Page extract =>
......

|Halliburton Announces First Quarter Earnings from Continuing Operations of $0.89 Per Diluted Share, Excluding a Charge Related to the Macondo Well Incident|
Reported income from continuing operations of $0.69 per diluted share
HOUSTON, Apr 18, 2012 (BUSINESS WIRE) --Halliburton (NYSE:HAL) announced today that income from continuing operations for the first quarter of 2012 was $826 million, or $0.89 per diluted share, excluding $300 million ($191 million, after-tax, or $0.20 per diluted share), for an estimated loss contingency related to the Macondo well incident. Income from continuing operations for the first quarter of 2011 was $558 million, or $0.61 per diluted share, excluding a charge of $46 million, after-tax, or $0.05 per diluted share, related primarily to reserving certain assets as a result of political sanctions in Libya.
Reported income from continuing operations for the first quarter of 2012 was $635 million, or $0.69 per diluted share, compared to $512 million, or $0.56 per diluted share, for the first quarter of 2011. Reported net income attributable to company for the first quarter of 2012 was $627 million, or $0.68 per diluted share, compared to $511 million, or $0.56 per diluted share for the first quarter of 2011.

......

Task to carry out => According to the Halliburton earnings announcement, what was the reported net income attributable to company for the first quarter of 2012, in total and per diluted share?

Data below =>

......

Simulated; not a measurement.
{"formula": "CaAu2GeSe4", "space_group": "I222", "property": "spin–orbit splittings at the band edges", "method": {"name": "r²SCAN with spin–orbit coupling", "program": "dft", "known_error": "In our tests on 11 semiconductors with no atom heavier than tellurium, r²SCAN's split-off energies were typically 5% under the measured ones (in Carrier and Wei, arXiv:cond-mat/0403409), while its gaps are usually too narrow, and its spin splittings have had only one test against measurement (Sakano et al., arXiv:1205.3005)."}, "notes": ["The bands, and so the gap, were made self-consistent with spin–orbit coupling, with no atom moved.", "Coordinates of k are in the reciprocal axes of the conventional cell.", "The remaining notes are on the crystal's structure and ground state.", "The gap in r²SCAN+rVV10 is typically 20 to 30% too narrow, by our tests."], "structure": {"cell": {"a": 6.584, "b": 7.136, "c": 8.773}, "sites": [["Ca", "2a", 0, 0, 0], ["Au", "4h", 0.5, 0.2866, 0], ["Ge", "2d", 0, 0.5, 0], ["Se", "8k", 0.2004, 0.3049, 0.1622]], "relaxed_in": "r²SCAN+rVV10", "starting_structure": "a calculated one from the Alexandria database"}, "values": {"r²SCAN_gap_without_the_coupling_eV": 1.16, "r²SCAN_gap_with_the_coupling_eV": 1.11, "valence_top_at": "near k = (0.08, 0, 1)", "conduction_bottom_at": "near k = (0, 0, 0.99)", "valence_spin_splitting_meV": 28, "valence_spin_splitting_coefficient_α_eV_Å": 0.19, "conduction_spin_splitting_meV": 2, "conduction_spin_splitting_coefficient_α_eV_Å": 0.12}, "ground_state": {"method": "r²SCAN+rVV10", "program": "dft", "energy_above_hull_meV_per_atom": 68, "magnetic_order": "none"}, "notes_on_the_results": {"notes": ["Without the coupling, neither edge is a threefold level that lies clear of the other bands, so no split-off energy is given.", "Spins at the valence edge: the band's two branches lie 28 meV apart. The edge lies 0.075 Å⁻¹ from the zone-boundary point k = (0, 0, 1), where time reversal makes them meet, and 7.2 meV higher than the band there. Near that point they part by 2αk, with a linear coefficient α of 0.19 eV Å along [1 0 0], 0.14 along [0 1 0], and 0.08 at right angles to both. The spins point towards the point or away from it, in a radial pattern, one way where k lies along [0 0 1] and the other way where it lies across that. Their component along any one axis makes up at most 59% of their squared length, with each direction of k weighted by its splitting squared. Rashba's pattern makes up 0% of the spins' squared length, with the same weights.", "Spins at the conduction edge: the band's two branches lie 2.5 meV apart. The edge lies 0.011 Å⁻¹ from the zone-boundary point k = (0, 0, 1), where time reversal makes them meet, and under 1 meV lower than the band there. Near that point they part by 2αk, with a linear coefficient α of 0.12 eV Å along [0 0 1] and next to nothing across it. The spins keep mostly to one axis, along [0 0 1]. Their component along it makes up 92% of their squared length, with each direction of k weighted by its splitting squared. Rashba's pattern makes up 0% of the spins' squared length, with the same weights."]}, "run_times": {"this_property": ["r²SCAN single point, 2 runs (8 atoms): 7 s (48 k-points) and 15 s (192 k-points) on 4 vCPUs (AMD EPYC).", "r²SCAN single point with band energies, 2 runs (8 atoms, 48 k-points): 10 s (bands at 8 k-points) and 21 s (bands at 70 k-points) on 4 vCPUs (AMD EPYC).", "r²SCAN+SOC single point with band energies (8 atoms, 48 k-points, with a search for the band edges over many further k-points): 40 s on 16 vCPUs (AMD EPYC).", "Together these used 14 vCPU-minutes."]}}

......

Answer space => $627 million, or $0.68 per diluted share.